The resulting coefficient for the wall is

$$U_{wall}={\displaystyle \frac{H_d}{A}}\left[{\displaystyle \frac{W}{m^2·K}}\right]$$

(5)

Figure 8. Calculation model for determining the heat transfer coefficient of a single-layer wall.

Figure 8. Calculation model for determining the heat transfer coefficient of a single-layer wall.

4. Research Results and Discussion

4.1. Heat Transfer Coefficient

The results of the tests are summarised in Figure 9 and Figure 10, where U₀ is the heat transfer coefficient for a cross-section through a masonry element and U_c(max) is the permissible value.

4.2. Temperature on Surface

The surface temperature was used to compare the adopted calculation model for vertical joints and connections. Thermal images of the actual wall (Figure 10) and isotherms in the calculation models of masonry with a connection and masonry with a horizontal joint were taken.

Thermal imaging tests performed on the actual object indicate that the quality of the vertical joint has a significant impact on heat transfer:

-

The temperature difference on the inner surface of the wall between the surface of the block and the surface above the horizontal joint was Δt = 18.1−17.8 = 0.3 °C.

-

The temperature difference on the inner surface of the wall between the block surface and the plaster surface above the vertical joint was Δt = 18.1 −(17.0 ÷ 17.3) = (1.1 ÷ 0.8) °C.

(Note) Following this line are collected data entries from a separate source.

{"formula": "GaTa2F11", "sg": "Ibam, orthorhombic", "xc": "DFT (r2SCAN)", "Ga 4s orbital occupancy per atom": 1.9, "DOS-weighted average of E − E_VBM over occupied Ga 4s states [eV]": -0.67, "Ga 4p orbital occupancy per atom": 0.3, "DOS-weighted average of E − E_VBM over occupied Ga 4p states [eV]": -4.77, "Ta 5d orbital occupancy per atom": 2.0, "DOS-weighted average of E − E_VBM over occupied Ta 5d states [eV]": -5.77}
{"formula": "Ba2Pt6AsP", "sg": "R-3m, rhombohedral", "xc": "DFT (r2SCAN)", "average Bader charge of Ba [e]": 1.37, "average Bader charge of Pt [e]": -0.50, "average Bader charge of As [e]": 0.12, "average Bader charge of P [e]": 0.13}
{"formula": "Ag4Au4In3", "sg": "Immm, orthorhombic", "xc": "DFT (r2SCAN)", "perceptual lightness L*": 91, "CIE a*": 3, "CIELAB yellow-blue coordinate b*": 6, "C* (CIELAB color)": 7}
{"formula": "FrNb(PO4)2", "sg": "C2/m, monoclinic", "xc": "DFT (r2SCAN)", "nearest-neighbour bond length d(P–O) [Å]": 1.48, "nearest-neighbour bond length d(Nb–O) [Å]": 1.94, "nearest-neighbour bond length d(Fr–O) [Å]": 3.23}
{"formula": "CsTi(C2O4)2·5H2O", "sg": "P21/m", "xc": "r2SCAN+U+rVV10", "elastic modulus c11 [GPa]": 27.8, "elastic modulus c12 [GPa]": 16.8, "elastic modulus c13 [GPa]": 22.4, "elastic modulus c22 [GPa]": 110, "elastic modulus c23 [GPa]": 28.9, "elastic modulus c33 [GPa]": 71.2}
{"formula": "La2Ru2Si2B", "sg": "C2/m", "xc": "DFT (r2SCAN)", "spectral reflectance R(λ) at 450 nm [%]": 43, "spectral reflectance R(λ) at 550 nm [%]": 46, "spectral reflectance R(λ) at 633 nm [%]": 42, "spectral reflectance R(λ) at 650 nm [%]": 41}
{"formula": "LiPrHf2N4", "sg": "Cmcm, orthorhombic", "xc": "DFT (r2SCAN)", "cell volume per atom [Å³/atom]": 12.2}
{"formula": "ThBi2", "sg": "P4/nmm, tetragonal", "xc": "r2SCAN+rVV10", "ΔEf [eV atom⁻¹]": -0.69}
{"formula": "Zr2Au3Al4", "sg": "Cmce, orthorhombic", "xc": "DFT (r2SCAN)", "volume-normalized absorption cross section of a small nanosphere in water (400–700 nm) [μm²/μm³]": 14, "volume-normalized absorption cross section of a small nanosphere in water (700–1350 nm) [μm²/μm³]": 5.3}
{"formula": "BaGaGeH", "sg": "P3m1, trigonal", "xc": "DFT (r2SCAN)", "effective mass of electrons [m₀]": 0.05}
{"formula": "BaSr2WN4", "sg": "Pmn21, orthorhombic", "xc": "DFT (r2SCAN)", "nearest-neighbour bond length d(W–N) [Å]": 1.86, "nearest-neighbour bond length d(Sr–N) [Å]": 2.43, "nearest-neighbour bond length d(Ba–N) [Å]": 2.56}
{"formula": "Ti2V2Rh", "sg": "I4/mmm, tetragonal", "xc": "DFT (r2SCAN)", "cell volume per atom [Å³/atom]": 14.6}
{"formula": "SrHfTe3", "sg": "C2/m, monoclinic", "xc": "r2SCAN + SOC", "spin splitting of the valence band [meV]": 0.00, "spin-splitting parameter α of the valence band [eV Å]": 0.00, "energy separation of the spin-split conduction bands [meV]": 0.00, "conduction-band spin-splitting coefficient α [eV Å]": 0.00}
{"formula": "Ca3Zn4Ge4", "sg": "Immm, orthorhombic", "xc": "DFT (r2SCAN)", "nearest-neighbour bond length d(Zn–Ge) [Å]": 2.40, "nearest-neighbour bond length d(Ca–Zn) [Å]": 3.18, "nearest-neighbour bond length d(Ca–Ge) [Å]": 3.19}
{"formula": "cubic Laves phase SrPd2", "sg": "Fd-3m, cubic", "xc": "DFT (r2SCAN)", "DOS at EF [per eV per atom]": 0.32}
{"formula": "Rh4SiP", "sg": "R-3m, rhombohedral", "xc": "DFT (r2SCAN)", "average Bader charge of Rh [e]": -0.31, "average Bader charge of Si [e]": 1.15, "average Bader charge of P [e]": 0.09}
{"formula": "HfZrPt4Al2", "sg": "P-6m2", "xc": "DFT (r2SCAN)", "Vzz(Hf) [×10²¹ V/m²]": -17.9, "asymmetry parameter η of the Hf EFG tensor": 0.00, "abs(CQ) for Hf [MHz]": 1460, "max. NQR freq. (Hf) [MHz]": 313, "Vzz(Zr) [×10²¹ V/m²]": -8.40, "asymmetry parameter η of the Zr EFG tensor": 0.00}
{"formula": "SrMgAg4Al2", "sg": "R-3m, rhombohedral", "xc": "DFT (r2SCAN)", "perceptual lightness L*": 85, "CIE a*": 9, "CIELAB yellow-blue coordinate b*": 12, "C* (CIELAB color)": 15}
{"formula": "C16H14BrNO2", "sg": "P21, monoclinic", "xc": "r2SCAN+rVV10", "mean Bader basin volume V_Bader of C [Å3]": 9.7, "mean Bader basin volume V_Bader of H [Å3]": 6.5, "mean Bader basin volume V_Bader of O [Å3]": 16.9, "mean Bader basin volume V_Bader of N [Å3]": 16.0, "mean Bader basin volume V_Bader of Br [Å3]": 37.4}
{"formula": "Ag2MgSiS4", "sg": "I-42m, tetragonal", "xc": "DFT (r2SCAN)", "Ag 4d orbital occupancy per atom": 9.8, "DOS-weighted average of E − E_VBM over occupied Ag 4d states [eV]": -3.03, "Si 3p orbital occupancy per atom": 2.2, "S 3p orbital occupancy per atom": 5.0, "DOS-weighted average of E − E_VBM over occupied S 3p states [eV]": -3.15}
{"formula": "Ca2Hf7O16", "sg": "R-3", "xc": "DFT (r2SCAN)", "effective mass of electrons [m₀]": 4.70}
{"formula": "Tl3VCl6", "sg": "P21/c, monoclinic", "xc": "r2SCAN+U+rVV10", "local magnetic moment on V [Bohr magnetons]": 1.76}
{"formula": "AgScSi2O6", "sg": "C2/c", "xc": "DFT (r2SCAN)", "ΔEf [eV atom⁻¹]": -2.82}
{"formula": "Sc6PSe3S2", "sg": "C2/m, monoclinic", "xc": "DFT (r2SCAN)", "bare Drude plasma energy [eV]": 3.35, "minimum unscreened ħω_p over polarizations [eV]": 2.45, "lowest volume plasmon energy Ep [eV]": 11.05, "plasmonic figure of merit −ε′/ε″ at 633 nm": 0.57, "absorptance averaged over the solar spectrum in the opaque limit [%]": 49, "luminous transmittance of a 10 nm thick film [%]": 69}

The downward trend in temperatures is also evident in the heat transfer calculations for the vertical and horizontal joints (Figure 11).

5. Discussion

For all five variants, the U_wall increases with increasing joint spacing and weld thickness, with the increase being most noticeable for larger joint spacing (5 mm and 7 mm). Joint spacing is one of the important factors affecting the U_wall, as it increases the proportion of thermal bridges in the partition. Linear heat transfer coefficients are in the order of a few thousandths of W/mK, but their total length in 1 m² of a wall surface reaches up to 1.5 m, which, combined with welds with a total length of 5 m, gives values at the level of

Variant 1, 2, 3: ΔU ≈ 0.01–0.020 W/m²K;

Variant 4: ΔU ≈ 0.01–0.025 W/m²K;

Variant 5: ΔU ≈ 0.01–0.030 W/m²K.

An analysis of the above trends indicates that the effect of joint spacing and weld thickness on the increase in U_wall is non-linear and intensifies with increasing AAC moisture content. In particular, for variant 5, a significant increase in the heat transfer coefficient is noticeable, suggesting that further increases in these parameters lead to unacceptable heat losses. The increase in the U_wall is monotonic with respect to the joint spacing and joint thickness in all five cases, suggesting a strong correlation between these parameters and the reduction in the thermal insulation properties of the partition.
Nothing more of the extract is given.